PROBLEM STATEMENT - Exactly as written, output each record given below.
*** DATA TO USE ***
{"formula": "Cr₂PV", "sg": "I4̄, no. 82", "xc": "DFT-PBE", "calculated band gap [eV]": 0.00}
{"formula": "Cl₄SeTl₂", "sg": "P4/mmm, no. 123", "xc": "DFT-HSE06", "calculated band gap [eV]": 2.63}
{"formula": "K2SnSeS", "sg": "Pnma", "xc": "DFT-r2SCAN", "density [g/cm³]": 3.10, "energy above competing phases [meV/atom]": 22, "cohesive energy [eV/atom]": 3.18}
{"formula": "BaPdSe₂", "sg": "I4̄2d, no. 122", "xc": "DFT-PBE", "formation energy [eV per atom]": -1.08}
{"formula": "Li₂P₂Th", "sg": "P3̄m1, no. 164", "xc": "r2SCAN+rVV10", "formation energy [eV per atom]": -1.21}
{"formula": "MnNa₂O₆Re", "sg": "P1̄, no. 2", "xc": "DFT-r2SCAN", "largest atomic moment [μB]": 3.30, "magnetisation [T]": 0.00, "size of the spin polarisation at Fermi level [%]": 0.0, "lead of parallel spins over the best other order [meV per magnetic atom]": -26}
{"formula": "AgF₄Ni", "sg": "P2₁/c, no. 14", "xc": "DFT-HSE06", "formation energy [eV per atom]": -1.80}
{"formula": "As₃PS₄Te", "sg": "P1̄, no. 2", "xc": "r2SCAN+D4", "volume [Å³ per atom]": 26.9}
{"formula": "calcite-type magnesium carbonate", "xc": "DFT-PBE", "density [g/cm³]": 2.90, "energy above competing phases [meV/atom]": -99, "cohesive energy [eV/atom]": 5.78, "measured": "density = 3.01 g/cm³ (magnesite, from X-ray cell), cohesive energy = 2707.7 kJ/mol (298 K)"}
{"formula": "VSbO4", "sg": "Cmmm", "xc": "r2SCAN+U", "largest atomic moment [μB]": 1.52, "magnetisation [T]": 0.00, "lead of parallel spins over the best other order [meV per magnetic atom]": -27}
{"formula": "BiOCl", "sg": "R-3m", "xc": "r2SCAN+rVV10", "volume [Å³ per atom]": 21.2, "measured": "BiOCl (P4/nmm): volume = 18.49 Å³/atom (293 K, diffraction)"}
{"formula": "ordered CsAgLaBr₀.₅Cl₄.₅", "sg": "C2, no. 5", "xc": "r2SCAN+rVV10", "calculated least direct gap [eV]": 3.71}
{"formula": "FeVO4", "sg": "Cc", "xc": "r2SCAN+U", "calculated band gap [eV]": 1.95, "measured": "FeVO4 (P-1): optical gap = 2.1 eV"}
{"formula": "L21 Co₂HfSi", "case": "transition: Curie", "xc": "PBE linear response, mean field", "mean-field Curie temperature by linear response [K]": 747}
{"formula": "Be₃Fe₂Ga", "sg": "R3̄m, no. 166", "xc": "DFT-r2SCAN", "density [g/cm³]": 5.76, "energy above competing phases [meV/atom]": 77, "cohesive energy [eV/atom]": 4.05, "states at Fermi level [per eV per atom]": 0.18}
{"formula": "vacancy-ordered double perovskite dipotassium hexachloropalladate", "xc": "DFT-r2SCAN", "formation energy [eV per atom]": -1.40, "measured": "formation enthalpy = -1188 kJ/mol (298 K)"}
{"formula": "Al₂FeLu₂Ni₃", "sg": "Pn3̄m, no. 224", "xc": "DFT-r2SCAN", "volume [Å³ per atom]": 14.8}
{"formula": "GeLi₂O₄Pb", "sg": "I4̄2m, no. 121", "xc": "DFT-r2SCAN", "density [g/cm³]": 6.14, "energy above competing phases [meV/atom]": 35, "cohesive energy [eV/atom]": 4.53}
{"formula": "Ge₂NiSr", "sg": "Cmcm, no. 63", "xc": "DFT-r2SCAN", "volume [Å³ per atom]": 19.7}
{"formula": "MgAl2Ge2", "sg": "P-3m1", "case": "(01-12) surface", "xc": "DFT-r2SCAN", "surface energy [J/m²]": 0.85}
{"formula": "Cr₂MgTe₄", "sg": "Fd3̄m, no. 227", "xc": "r2SCAN+rVV10", "volume [Å³ per atom]": 27.7}
{"formula": "CsAs3F10", "sg": "Pm", "xc": "DFT-r2SCAN", "net magnetic moment [μB per atom]": 0.00}
{"formula": "FeLiS₂", "sg": "R3, no. 146", "xc": "DFT-r2SCAN", "density [g/cm³]": 2.18, "cohesive energy [eV/atom]": 3.89}
{"formula": "ordered Hf₀.₇₅Ti₀.₂₅O₂", "sg": "I4̄2m, no. 121", "xc": "r2SCANh", "calculated least direct gap [eV]": 5.02, "density [g/cm³]": 9.09, "energy above competing phases [meV/atom]": 36}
*** End of DATA TO USE ***
RESPONSE TO THIS EXERCISE -
{"formula": "Cr₂PV", "sg": "I4̄, no. 82", "xc": "DFT-PBE", "calculated band gap [eV]": 0.00}
{"formula": "Cl₄SeTl₂", "sg": "P4/mmm, no. 123", "xc": "DFT-HSE06", "calculated band gap [eV]": 2.63}
{"formula": "K2SnSeS", "sg": "Pnma", "xc": "DFT-r2SCAN", "density [g/cm³]": 3.10, "energy above competing phases [meV/atom]": 22, "cohesive energy [eV/atom]": 3.18}
{"formula": "BaPdSe₂", "sg": "I4̄2d, no. 122", "xc": "DFT-PBE", "formation energy [eV per atom]": -1.08}
{"formula": "Li₂P₂Th", "sg": "P3̄m1, no. 164", "xc": "r2SCAN+rVV10", "formation energy [eV per atom]": -1.21}
{"formula": "MnNa₂O₆Re", "sg": "P1̄, no. 2", "xc": "DFT-r2SCAN", "largest atomic moment [μB]": 3.30, "magnetisation [T]": 0.00, "size of the spin polarisation at Fermi level [%]": 0.0, "lead of parallel spins over the best other order [meV per magnetic atom]": -26}
{"formula": "AgF₄Ni", "sg": "P2₁/c, no. 14", "xc": "DFT-HSE06", "formation energy [eV per atom]": -1.80}
{"formula": "As₃PS₄Te", "sg": "P1̄, no. 2", "xc": "r2SCAN+D4", "volume [Å³ per atom]": 26.9}
{"formula": "calcite-type magnesium carbonate", "xc": "DFT-PBE", "density [g/cm³]": 2.90, "energy above competing phases [meV/atom]": -99, "cohesive energy [eV/atom]": 5.78, "measured": "density = 3.01 g/cm³ (magnesite, from X-ray cell), cohesive energy = 2707.7 kJ/mol (298 K)"}
{"formula": "VSbO4", "sg": "Cmmm", "xc": "r2SCAN+U", "largest atomic moment [μB]": 1.52, "magnetisation [T]": 0.00, "lead of parallel spins over the best other order [meV per magnetic atom]": -27}
{"formula": "BiOCl", "sg": "R-3m", "xc": "r2SCAN+rVV10", "volume [Å³ per atom]": 21.2, "measured": "BiOCl (P4/nmm): volume = 18.49 Å³/atom (293 K, diffraction)"}
{"formula": "ordered CsAgLaBr₀.₅Cl₄.₅", "sg": "C2, no. 5", "xc": "r2SCAN+rVV10", "calculated least direct gap [eV]": 3.71}
{"formula": "FeVO4", "sg": "Cc", "xc": "r2SCAN+U", "calculated band gap [eV]": 1.95, "measured": "FeVO4 (P-1): optical gap = 2.1 eV"}
{"formula": "L21 Co₂HfSi", "case": "transition: Curie", "xc": "PBE linear response, mean field", "mean-field Curie temperature by linear response [K]": 747}
{"formula": "Be₃Fe₂Ga", "sg": "R3̄m, no. 166", "xc": "DFT-r2SCAN", "density [g/cm³]": 5.76, "energy above competing phases [meV/atom]": 77, "cohesive energy [eV/atom]": 4.05, "states at Fermi level [per eV per atom]": 0.18}
{"formula": "vacancy-ordered double perovskite dipotassium hexachloropalladate", "xc": "DFT-r2SCAN", "formation energy [eV per atom]": -1.40, "measured": "formation enthalpy = -1188 kJ/mol (298 K)"}
{"formula": "Al₂FeLu₂Ni₃", "sg": "Pn3̄m, no. 224", "xc": "DFT-r2SCAN", "volume [Å³ per atom]": 14.8}
{"formula": "GeLi₂O₄Pb", "sg": "I4̄2m, no. 121", "xc": "DFT-r2SCAN", "density [g/cm³]": 6.14, "energy above competing phases [meV/atom]": 35, "cohesive energy [eV/atom]": 4.53}
{"formula": "Ge₂NiSr", "sg": "Cmcm, no. 63", "xc": "DFT-r2SCAN", "volume [Å³ per atom]": 19.7}
{"formula": "MgAl2Ge2", "sg": "P-3m1", "case": "(01-12) surface", "xc": "DFT-r2SCAN", "surface energy [J/m²]": 0.85}
{"formula": "Cr₂MgTe₄", "sg": "Fd3̄m, no. 227", "xc": "r2SCAN+rVV10", "volume [Å³ per atom]": 27.7}
{"formula": "CsAs3F10", "sg": "Pm", "xc": "DFT-r2SCAN", "net magnetic moment [μB per atom]": 0.00}
{"formula": "FeLiS₂", "sg": "R3, no. 146", "xc": "DFT-r2SCAN", "density [g/cm³]": 2.18, "cohesive energy [eV/atom]": 3.89}
{"formula": "ordered Hf₀.₇₅Ti₀.₂₅O₂", "sg": "I4̄2m, no. 121", "xc": "r2SCANh", "calculated least direct gap [eV]": 5.02, "density [g/cm³]": 9.09, "energy above competing phases [meV/atom]": 36}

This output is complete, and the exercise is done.